07-06-09 - 5:30 p.m. - Like the New York City expats who say they will let their New Yorker subscriptions lapse when they stop getting the jokes in the cartoons, I worried that, after almost two decades of not living in Manhattan and never being all that much of a Broadway theatergoer, I wouldn’t get the jokes in Forbidden Broadway. No need to worry on that account. You’d have to have been living in cave outside Velva, North Dakota, for the past forty years, without access to TV, radio, newspapers, magazines, or the Internet, for the humor of Forbidden Broadway to elude you.

The main theme of Forbidden Broadway is that there’s nothing new on Broadway. The show pokes fun at the revivals, comebacks, and long-running shows. Molly Parker-Myers, got up as the eternally little orphan Annie, sings bravely, “I’m thirty years old tomorrow.” Molly Marie Walsh, red lipstick smeared lavishly around her mouth, takes the stage as Carol Channing for yet another revival of Hello, Dolly! The whole ensemble, dressed as the cast of Les Miserables, boasts in song that theirs is “the only Broadway show with our own pension plan.” The audience for these classic shows takes a ribbing, too. Dressed as characters from Oklahoma!, the ensemble celebrates the folks who “knows what they likes and likes what they knows.”

 

Stephen Joshua Thompson, Molly Parker-Myers, Kurt Perry (seated), Molly Marie Walsh, and Billy Kimmel

The show parodies the Disney invasion of Broadway—“the Circle of Mice”—and pokes fun at musical theater as tourist attraction. Stephen Joshua Thompson assumes the character of producer Cameron Mackintosh to poke fun at the merchandizing of Broadway, enticing the audience by revealing the lining of his cloak hung with Broadway trinkets and souvenirs and reveling in the notion that it costs “$100 to get in and $100 to get out” of one of his productions.
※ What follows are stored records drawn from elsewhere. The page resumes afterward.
Cu 3.136 4.099 8.417
Cu 7.317 4.099 8.417
Ir 3.136 15.372 8.467
Ir 7.317 15.372 8.467
Ir 1.045 2.578 8.836
Ir 5.226 2.578 8.836
La 1.045 12.814 8.843
La 5.226 12.814 8.843
Ir 3.136 10.731 9.317
Ir 7.317 10.731 9.317
La 1.045 16.385 9.945
La 5.226 16.385 9.945
La 1.045 5.535 10.269
La 5.226 5.535 10.269
Cu 1.045 10.255 10.727
Cu 5.226 10.255 10.727
Cu 3.136 14.269 10.7
Cu 7.317 14.269 10.7
La 3.136 2.414 11.055
La 7.317 2.414 11.055
La 3.136 8.24 11.574
La 7.317 8.24 11.574
Ir 1.045 13.903 12.129
Ir 5.226 13.903 12.129
La 3.136 11.809 12.229
La 7.317 11.809 12.229
Ir 3.136 5.215 12.38
Ir 7.317 5.215 12.38
Cu 1.045 3.793 12.799
Cu 5.226 3.793 12.799
Ir 1.045 9.377 13.226
Ir 5.226 9.377 13.226
La 3.136 15.861 13.335
La 7.317 15.861 13.335
Ir 1.045 1.201 13.39
Ir 5.226 1.201 13.39
La 1.045 6.473 14.314
La 5.226 6.473 14.314
La 3.136 2.794 14.679
La 7.317 2.794 14.679
La 1.048 13.198 15.016
La 5.222 13.198 15.015
La 3.135 9.547 15.384
La 7.316 9.518 15.368
Ir 3.136 14.811 16.301
Ir 7.317 14.786 16.252
La 1.006 0.124 16.368
La 5.268 0.123 16.366
Ir 3.136 6.604 16.442
Ir 7.316 6.615 16.436
Cu 7.315 12.172 16.876
Cu 3.135 12.252 16.945
Ir 1.049 10.784 17.32
Ir 5.22 10.784 17.32
La 1.037 4.159 17.49
La 5.235 4.161 17.489
Ir 3.139 2.053 17.605
Ir 7.323 2.069 17.633
La 1.061 7.77 18.085
La 5.211 7.772 18.087
La 0.939 13.589 18.661
La 5.331 13.588 18.66
Cu 3.135 5.77 18.944
Cu 7.317 5.805 18.927
Cu 1.037 1.651 19.098
Cu 5.243 1.652 19.092
La 7.321 10.428 19.432
La 3.141 16.218 19.409
La 3.138 10.51 19.453
La 7.323 16.523 20.04
Ir 1.026 5.322 20.341
Ir 5.245 5.322 20.34
La 3.143 3.208 20.82
La 7.32 3.29 20.831
Ir 3.144 13.239 20.841
Ir 7.325 13.495 20.833
Cu 0.97 11.863 21.289
Cu 5.319 11.864 21.287
Ir 1.653 0.636 21.362
Ir 4.642 0.639 21.358
La 7.318 7.044 21.635
La 3.134 7.063 21.627
Ir 1.035 9.234 21.571
Ir 5.24 9.233 21.562
La 5.08 14.647 22.439
La 1.219 14.65 22.44
C 3.151 16.784 22.515
La 7.326 10.536 23.008
La 3.145 10.599 22.952
O 3.151 15.867 23.448

A (101) slab with CO added as an adsorbate (1 C, 16 Cu, 32 Ir, 48 La and 1 O atoms), relaxed in r2SCAN with the first 48 atoms held:
Zr 3.762 21.076 9.65
N 2.788 8.774 9.685
N -1.815 26.288 9.768
Zr -1.755 31.326 9.823
N 3.875 5.683 9.854
N 3.682 15.901 9.946
O -1.805 36.688 9.922
Zr 0.153 1.062 9.956
Zr 3.741 10.789 10.118
N -0.779 33.448 10.079
N 2.763 23.123 10.198
Zr 2.867 28.34 10.221
Zr 2.848 18.044 10.29
N 2.797 12.911 10.354
Zr 4.62 7.793 10.48
Zr 1.922 25.271 10.54
N 1.944 30.413 10.514
Zr -0.137 35.436 10.506
N 4.479 2.67 10.559
N 1.882 20.096 10.642
O 1.122 37.476 10.833
Zr 1.861 14.934 10.851
N 0.015 9.748 10.975
N 0.908 27.272 11.002
Zr 0.962 32.47 10.993
Zr 0.946 22.132 11.12
Zr -0.018 4.433 11.193
N 0.935 16.984 11.199
Zr 0.935 11.83 11.322
Zr 0.125 29.398 11.27
N 1.763 34.55 11.28
N 0.849 6.747 11.369
N 0.932 31.412 15.971
N 4.667 0.895 16.096
Zr 0.86 26.236 16.106
N 0.912 21.132 16.197
Zr 0.948 15.97 16.267
N 0.971 10.928 16.383
N 0.03 28.327 16.428
Zr -0.114 23.201 16.541
Zr -0.085 33.378 16.46
N -0.021 18.151 16.57
N 1.958 7.765 16.827
N -0.903 35.457 16.821
Zr 1.91 12.984 16.913
N -0.988 25.219 16.903
Zr -1.041 30.334 16.863
Zr 2.863 9.961 17.146
N 2.861 14.918 17.128
Zr -1.872 37.542 17.126
O 0.811 4.873 17.187
Zr -0.988 20.157 17.163
Zr -1.876 27.327 17.198
N -1.941 32.399 17.177
Zr -0.113 7.297 17.259
Zr 3.705 16.965 17.374
N 3.672 22.205 17.407
N 1.99 1.979 17.458
N 3.766 11.879 17.47
Zr 2.72 34.493 17.455
Zr 2.756 24.346 17.642
N 2.754 29.386 17.721
N 2.741 19.088 17.845
N 1.851 36.45 17.943
Zr 2.935 3.886 17.978
Zr -0.791 14.004 17.95
Zr 1.821 31.521 17.971
N 4.422 8.851 18.075
Zr 1.816 21.064 18.15
N 1.956 26.353 18.089
Zr 3.847 0.872 18.22
N -0.157 16.049 18.304
O 3.906 5.902 18.375
Zr 0.168 10.718 18.362
Zr 1.117 28.282 18.361
N 1.028 33.532 18.372
Zr 0.9 18.044 18.526
N 0.704 12.736 18.605
Zr 0.124 35.645 18.689
N 4.674 2.87 18.838
Zr 2.566 7.638 18.789
N 1.763 9.577 18.927
N 0.197 19.944 18.892
Zr 0.102 4.737 19.089
O 0.824 6.717 19.21
N -0.674 37.556 19.214
Zr 1.031 1.823 19.344
N 1.783 3.763 19.672

A (10-15) slab (90 N, 9 O and 90 Zr atoms), relaxed in r2SCAN with the first 84 atoms held:
189
Lattice="5.5775 0 0 2.7888 37.6647 0 0 0 28.4095" pbc="T T F"
Zr 3.721 14.907 11.753
N 3.72 20.061 11.847
N 2.789 2.5 11.868
Zr 3.78 25.186 11.948
Zr 4.648 7.728 12.044
N 4.649 12.859 12.137
O 3.621 30.147 12.093
Zr 4.667 17.976 12.209
Zr 1.855 0.478 12.323
N 4.642 23.061 12.278
Zr 2.789 28.114 12.289
N 4.488 33.05 12.294
N 5.578 5.698 12.442
Zr 5.578 10.802 12.511
N 5.578 15.918 12.589
Zr 5.578 21.09 12.715
N 3.611 36.168 12.706
Zr 0.935 3.579 12.772
N 0.928 8.726 12.873
N 1.946 26.224 12.871
Zr 6.511 13.883 12.979
N 5.578 1.467 13.103
N 6.501 19.024 13.089
Zr 6.481 24.193 13.136
Zr 2.789 34.157 13.142
O 6.691 29.211 13.214
Zr 1.857 6.698 13.276
N 1.855 11.83 13.368
N 7.466 32.163 13.356
Zr 1.851 16.932 13.458
N 1.853 22.043 13.496
Zr 7.408 37.147 13.514
N 2.789 4.664 13.676
Zr 2.789 9.766 13.743
N 2.789 14.885 13.824
Zr 2.789 19.999 13.901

There’s also a segment in which Walsh as Julie Andrews and Parker-Myers as Ethel Merman make fun of modern-day stage amplification.

My favorite segment of Forbidden Broadway was a parody of “America” from West Side Story which can be best characterized as “dualing Anitas.” Dressed identically, Walsh, as Chita Rivera who played Anita in the original 1957 Broadway production, and Parker-Myers, as Rita Moreno, who played Anita in the 1961 film version, sing lyrics that exploit to the hilt the Chita-Rita-Anita rhyme and do a Latin-inspired dance with much flamenco-style foot stomping, skirt flicking, and head tossing, each trying to out-sing and out-dance the other to prove she is the true Anita.

As always. Stageworks has assembled some very impressive talent for this production. The ensemble—Billy Kimmel, who also directed and did the musical staging, Molly Parker-Myers, Stephen Joshua Thompson, and Molly Marie Walsh—and pianist Kurt Perry, who provided musical direction, as well as the accompaniment for the entire performance, achieve a level of energy and versatility that is truly awesome. Also amazing are the rapid-fire transformations of characters, achieved with a costume change, a makeup adjustment, and a different wig. The importance of wigs to creating the illusion is acknowledged by the fact that the wig stylist, Stephen Joshua Thompson, who is also one of the players, is listed on the front of the preview program. But the transformations aren’t all about external trappings. These actors really know how to nail a character. When Walsh takes the stage as Barbra Streisand, nothing about the costume, wig, or makeup is spot on, but it is the accent, the gestures, the way she holds the microphone that subtly evoke the famous singer.